The fog came before the fires. Immersive and mighty unnatural, its haze carried the taste and smell of chemical reactants. It conjured up images of dust mite clouds, insect eggs, and heavy metals that could subdue Los Angeles into docility, like an airborne opioid. Perversely forcing itself through our lungs, eyes, and mouths, like a shared invisible rape. Why here? Why la? Doesn’t it look like we’ve already given up?
I resisted its invasion, thrashing around my bed, battling the bioweapons with silver, carbon and herbal tinctures. I woke up at mechanical intervals shivering and swelling- fighting tingling limbs and artificial aches, at war with the great invisible enemy.
And then the winds. The Santa Ana’s, echoing like a wailing woman through the crevices of the canyon. Retaliating against the fog, forcing it back up the freeways. The Santa Anas cried a banshee, taunting and tapping at our windows, breaking down palm trees, carrying clouds of sickly debris in her shadow.
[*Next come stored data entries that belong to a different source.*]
DFT results

Fe2GeI8 (C2/m) by r²SCAN+U+rVV10 => average partial charge on iron by Bader partitioning 1.13 e, average partial charge on germanium by Bader partitioning 0.76 e, average partial charge on iodine by Bader partitioning -0.38 e
CsCo2PdBr8 (R-3) by r²SCAN+U+rVV10 => average partial charge on cesium by Bader partitioning 0.86 e, average partial charge on cobalt by Bader partitioning 1.07 e, average partial charge on palladium by Bader partitioning 0.69 e, average partial charge on bromine by Bader partitioning -0.46 e
Ga4NiMnSc2 (Amm2) by r2SCAN => average partial charge on scandium by Bader partitioning 1.53 e, average partial charge on manganese by Bader partitioning -0.11 e, average partial charge on nickel by Bader partitioning -0.76 e, average partial charge on gallium by Bader partitioning -0.55 e
NpTlBr4 (C2/c) by r²SCAN+rVV10 => average partial charge on thallium by Bader partitioning 0.71 e, average partial charge on neptunium by Bader partitioning 1.97 e, average partial charge on bromine by Bader partitioning -0.67 e
NiTa2Se4S2 (C2/m) by r²SCAN+rVV10 => average partial charge on nickel by Bader partitioning 0.41 e, average partial charge on tantalum by Bader partitioning 1.89 e, average partial charge on selenium by Bader partitioning -0.65 e, average partial charge on sulfur by Bader partitioning -0.80 e
VNp2K2S6 (C2/m) by r²SCAN+rVV10 => average partial charge on potassium by Bader partitioning 0.82 e, average partial charge on neptunium by Bader partitioning 2.00 e, average partial charge on vanadium by Bader partitioning 1.41 e, average partial charge on sulfur by Bader partitioning -1.18 e
Rh2Mg3Li (P-3m1) by r2SCAN => average partial charge on lithium by Bader partitioning 0.83 e, average partial charge on magnesium by Bader partitioning 1.49 e, average partial charge on rhodium by Bader partitioning -2.65 e
NbNi4Rh (F-43m) by r2SCAN => average partial charge on niobium by Bader partitioning 1.44 e, average partial charge on nickel by Bader partitioning -0.23 e, average partial charge on rhodium by Bader partitioning -0.52 e
Bi4CrTi10Sb (I422) by r2SCAN => average partial charge on titanium by Bader partitioning 0.91 e, average partial charge on chromium by Bader partitioning -1.00 e, average partial charge on bismuth by Bader partitioning -1.57 e, average partial charge on antimony by Bader partitioning -1.80 e
Ga3Nb4Ti2C3 (C2/c) by r2SCAN => average partial charge on titanium by Bader partitioning 1.49 e, average partial charge on niobium by Bader partitioning 1.29 e, average partial charge on gallium by Bader partitioning -0.78 e, average partial charge on carbon by Bader partitioning -1.93 e
Zn2AuAgCa (Imm2) by r2SCAN => average partial charge on calcium by Bader partitioning 1.44 e, average partial charge on silver by Bader partitioning -0.33 e, average partial charge on gold by Bader partitioning -1.11 e, average partial charge on zinc by Bader partitioning 0.00 e
Ga2Pd2MgLa (P-3m1) by r2SCAN => average partial charge on lanthanum by Bader partitioning 1.53 e, average partial charge on magnesium by Bader partitioning 1.59 e, average partial charge on palladium by Bader partitioning -1.26 e, average partial charge on gallium by Bader partitioning -0.30 e
RhMn2 (Pnma) by r2SCAN => average partial charge on manganese by Bader partitioning 0.51 e, average partial charge on rhodium by Bader partitioning -1.02 e
Ru2NdB2 (Fddd) by r2SCAN => average partial charge on neodymium by Bader partitioning 1.64 e, average partial charge on ruthenium by Bader partitioning -0.46 e, average partial charge on boron by Bader partitioning -0.36 e
KLiCrCl6 (C2) by r²SCAN+U+rVV10 => average partial charge on potassium by Bader partitioning 0.88 e, average partial charge on lithium by Bader partitioning 0.91 e, average partial charge on chromium by Bader partitioning 1.76 e, average partial charge on chlorine by Bader partitioning -0.59 e
InRhTb (P-62m) by r2SCAN => average partial charge on terbium by Bader partitioning 1.52 e, average partial charge on rhodium by Bader partitioning -1.46 e, average partial charge on indium by Bader partitioning -0.06 e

Computed values

Crystal & Space group & Method & Result \\
\hline
GdTa$_2$B$_6$ & P6/mmm & DFT-PBE & site magnetic moment (max.) 6.85 μ_B; μ_0M_s 0.00 T; abs(P(E$_F$)) 0.0 %; FM stabilisation energy against the most favourable competing order -1 meV per magnetic atom \\
BaAl$_2$GeSe$_6$ & P1 & HSEsol & atomic volume 26.2 Å³ per atom \\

Calculated properties

compound & space group & theory & average Bi Bader charge [e] & average Fe Bader charge [e] & average O Bader charge [e] \\
\hline
Bi$_{25}$FeO$_{39}$ (bismuth iron oxide) & P1, triclinic & r2SCAN+U & 1.87 & 1.77 & -1.24 \\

As for the fires, it was unclear if they were brought by God or the government. They began with a lethal quickness, engulfing the polished corners of the palisades. Swallowing pockets of manicured land with a fatal appetite, bleeding asbestos and lead and paint, melding the patent plastics of its homeowner’s prized possessions into the air. LA is outraged, LA is shocked. Which faction of our bipartisan regimes do we blame? Is it cartels or chorales of indigenous ghosts, commanding retribution for our greed. Sky-borne lasers or drones hellbent on devastation? Influencers are aghast, celebrities are homeless. Average Angelenos evacuate, as the fire creeps its way across the canyons, biblical and treacherous, bridging the gap between the infernal and the celestial- leaving a trail of terrible stars on human terrain. Fire, the nonsensical element said to have been stolen by the gods, returns things to their organic form. It devastates, alchemizes and purifies. It eats up what is false and only leaves what is natural. And not to trivialize it’s victims, but where else would fire go, but LA? In the wake of catastrophe, the city is propelled into action. Some were spurred by compassion, others by a desire to virtue signal- but both bode well in an effort to rebuild. Grief, however small, can get you into your heart.